The state of the issue currently has been highlight in the Homelessness in Goulburn Ovens Murray report released for National Homelessness Week (August 6-12) by the Hume Region Homelessness Network.
Between March and June last year “there was a 61 per cent shortfall of affordable private rentals” and the issue is growing, with regional ABS counts revealing the number of homeless people increased by 30 per cent between 2011 and 2016.
Further, the report noted “for single people fortunate enough to obtain a private rental, they pay in excess of 37 per cent of their income on rent for a one-bedroom property, and 57 per cent of their income on rent for a two-bedroom property … far exceeding the maximum national affordability benchmark of 30 per cent”.

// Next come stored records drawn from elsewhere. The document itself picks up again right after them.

* tetragonal Pd4BaP2 (P42/mnm): r2SCAN meta-GGA mean Bader atomic volume of barium 22.5 Å^3, mean Bader atomic volume of palladium 17.1 Å^3, mean Bader atomic volume of phosphorus 16.6 Å^3
* tetragonal AuAg2Zr (I-4m2): r2SCAN meta-GGA mean Bader atomic volume of zirconium 14.1 Å^3, mean Bader atomic volume of silver 18.3 Å^3, mean Bader atomic volume of gold 22.6 Å^3
* trigonal Ca2CN2F2 (P-3m1): r2SCAN meta-GGA mean Bader atomic volume of calcium 11.9 Å^3, mean Bader atomic volume of carbon 7.7 Å^3, mean Bader atomic volume of nitrogen 19.2 Å^3, mean Bader atomic volume of fluorine 14.4 Å^3
* monoclinic Pd4TiZrHfP4 (Pm): r2SCAN meta-GGA mean Bader atomic volume of hafnium 13.0 Å^3, mean Bader atomic volume of zirconium 12.9 Å^3, mean Bader atomic volume of titanium 10.1 Å^3, mean Bader atomic volume of palladium 17.1 Å^3, mean Bader atomic volume of phosphorus 18.4 Å^3
* monoclinic In3ZnCa2 (Cm): r2SCAN meta-GGA mean Bader atomic volume of calcium 15.6 Å^3, mean Bader atomic volume of zinc 24.0 Å^3, mean Bader atomic volume of indium 32.5 Å^3
* cubic AuAgCu2 (Fm-3m): r2SCAN meta-GGA mean Bader atomic volume of copper 11.5 Å^3, mean Bader atomic volume of silver 15.7 Å^3, mean Bader atomic volume of gold 19.1 Å^3
* langasite-type TaFe3Sr3Si2O14: r2SCAN+U mean Bader atomic volume of strontium 17.3 Å^3, mean Bader atomic volume of iron 8.8 Å^3, mean Bader atomic volume of tantalum 8.9 Å^3, mean Bader atomic volume of silicon 2.9 Å^3, mean Bader atomic volume of oxygen 15.4 Å^3
* AmCu2 (P6/mmm): r2SCAN meta-GGA mean Bader atomic volume of americium 22.2 Å^3, mean Bader atomic volume of copper 17.8 Å^3
* tetragonal Al2Zn2La (I4/mmm): r2SCAN meta-GGA mean Bader atomic volume of lanthanum 23.0 Å^3, mean Bader atomic volume of zinc 22.5 Å^3, mean Bader atomic volume of aluminum 15.3 Å^3
* β-BiCsS2 (P21/c): r2SCAN+rVV10 mean Bader atomic volume of cesium 37.8 Å^3, mean Bader atomic volume of bismuth 26.8 Å^3, mean Bader atomic volume of sulfur 34.0 Å^3
* rhombohedral CaRb6Cl8 (R-3): r2SCAN+rVV10 mean Bader atomic volume of rubidium 27.3 Å^3, mean Bader atomic volume of calcium 13.1 Å^3, mean Bader atomic volume of chlorine 35.5 Å^3
* C4H10N12O8 (C2/c): r2SCAN+rVV10 mean Bader atomic volume of carbon 6.4 Å^3, mean Bader atomic volume of hydrogen 3.3 Å^3, mean Bader atomic volume of oxygen 16.2 Å^3, mean Bader atomic volume of nitrogen 10.9 Å^3
* FrK4F5 (C2/m): r2SCAN meta-GGA mean Bader atomic volume of francium 36.9 Å^3, mean Bader atomic volume of potassium 20.0 Å^3, mean Bader atomic volume of fluorine 18.3 Å^3
* orthorhombic MnLi2GeO4 (Pmn21): r2SCAN+U mean Bader atomic volume of lithium 3.0 Å^3, mean Bader atomic volume of manganese 12.0 Å^3, mean Bader atomic volume of germanium 7.8 Å^3, mean Bader atomic volume of oxygen 15.8 Å^3
* tetragonal AlKPo2 (I4/mcm): r2SCAN+rVV10 mean Bader atomic volume of potassium 21.9 Å^3, mean Bader atomic volume of aluminum 10.6 Å^3, mean Bader atomic volume of polonium 51.9 Å^3
* tetragonal strontium dioxide (P42/mnm): r2SCAN meta-GGA mean Bader atomic volume of strontium 16.7 Å^3, mean Bader atomic volume of oxygen 14.5 Å^3
* rhombohedral NiMnP2O8 (R3): r2SCAN+U mean Bader atomic volume of nickel 9.5 Å^3, mean Bader atomic volume of manganese 6.6 Å^3, mean Bader atomic volume of phosphorus 2.8 Å^3, mean Bader atomic volume of oxygen 14.3 Å^3
* Sr5Mg19Si12 (P-62m): r2SCAN meta-GGA mean Bader atomic volume of strontium 20.6 Å^3, mean Bader atomic volume of magnesium 7.2 Å^3, mean Bader atomic volume of silicon 46.5 Å^3
* monoclinic IrCoTi2As2 (Pm): r2SCAN meta-GGA mean Bader atomic volume of titanium 10.1 Å^3, mean Bader atomic volume of cobalt 13.9 Å^3, mean Bader atomic volume of iridium 21.4 Å^3, mean Bader atomic volume of arsenic 19.6 Å^3
* tetragonal Rh2NiCo (P4/mmm): r2SCAN meta-GGA mean Bader atomic volume of cobalt 10.2 Å^3, mean Bader atomic volume of nickel 10.6 Å^3, mean Bader atomic volume of rhodium 14.8 Å^3
* tetragonal AlZr4Si (P4/mcc): r2SCAN meta-GGA mean Bader atomic volume of zirconium 19.1 Å^3, mean Bader atomic volume of aluminum 22.4 Å^3, mean Bader atomic volume of silicon 22.3 Å^3
* Sc5TiP6 (C2/m): r2SCAN meta-GGA mean Bader atomic volume of scandium 10.4 Å^3, mean Bader atomic volume of titanium 10.1 Å^3, mean Bader atomic volume of phosphorus 25.9 Å^3
* cubic ZnPt2Hf (Fm-3m): r2SCAN meta-GGA mean Bader atomic volume of hafnium 11.9 Å^3, mean Bader atomic volume of platinum 20.9 Å^3, mean Bader atomic volume of zinc 11.5 Å^3
* Mn2Pt5Ga (Pbam): r2SCAN meta-GGA mean Bader atomic volume of manganese 9.7 Å^3, mean Bader atomic volume of platinum 17.8 Å^3, mean Bader atomic volume of gallium 10.6 Å^3
* monoclinic Tl5KBr6 (C2/m): r2SCAN+rVV10 mean Bader atomic volume of potassium 21.6 Å^3, mean Bader atomic volume of thallium 33.1 Å^3, mean Bader atomic volume of bromine 40.5 Å^3
* pyrite-type SnN2: r2SCAN meta-GGA mean Bader atomic volume of tin 11.3 Å^3, mean Bader atomic volume of nitrogen 10.8 Å^3
* monoclinic PaEuBa2O6 (P21/c): r2SCAN meta-GGA mean Bader atomic volume of barium 24.2 Å^3, mean Bader atomic volume of europium 15.1 Å^3, mean Bader atomic volume of protactinium 15.4 Å^3, mean Bader atomic volume of oxygen 15.4 Å^3
* CaNiGe3 (Cmmm): r2SCAN meta-GGA mean Bader atomic volume of calcium 13.4 Å^3, mean Bader atomic volume of nickel 15.2 Å^3, mean Bader atomic volume of germanium 21.2 Å^3
* monoclinic Sm2NdNa3S6 (C2/m): r2SCAN meta-GGA mean Bader atomic volume of sodium 9.5 Å^3, mean Bader atomic volume of neodymium 18.9 Å^3, mean Bader atomic volume of samarium 17.7 Å^3, mean Bader atomic volume of sulfur 34.1 Å^3
* monoclinic RhCr (C2/m): r2SCAN meta-GGA mean Bader atomic volume of chromium 10.9 Å^3, mean Bader atomic volume of rhodium 16.3 Å^3
* hexagonal Ni3Mo2Ge (P63/mmc): r2SCAN meta-GGA mean Bader atomic volume of molybdenum 14.4 Å^3, mean Bader atomic volume of nickel 11.0 Å^3, mean Bader atomic volume of germanium 12.8 Å^3
* orthorhombic Zn2CaBa (Amm2): r2SCAN meta-GGA mean Bader atomic volume of barium 33.5 Å^3, mean Bader atomic volume of calcium 19.8 Å^3, mean Bader atomic volume of zinc 36.0 Å^3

“We see a demand for more affordable single-home bedroom accomodation – for someone on a low income, the market is really tight and it’s hard to find something affordable,” Ms Jefferies said.
North of the Border, Department of Human Services community engagement officer Susan Halonkin is seeing strains on the community, and said situations could very quickly “spiral”.
“We’ve got the same issues as any other community, but being rural, we’ve got to be creative as we have limited services," she said.
“The housing agencies within the Albury-Wodonga region do their best and they will never leave someone without a roof over their head.
“As a whole the demand is becoming greater in the community, from our point of view.”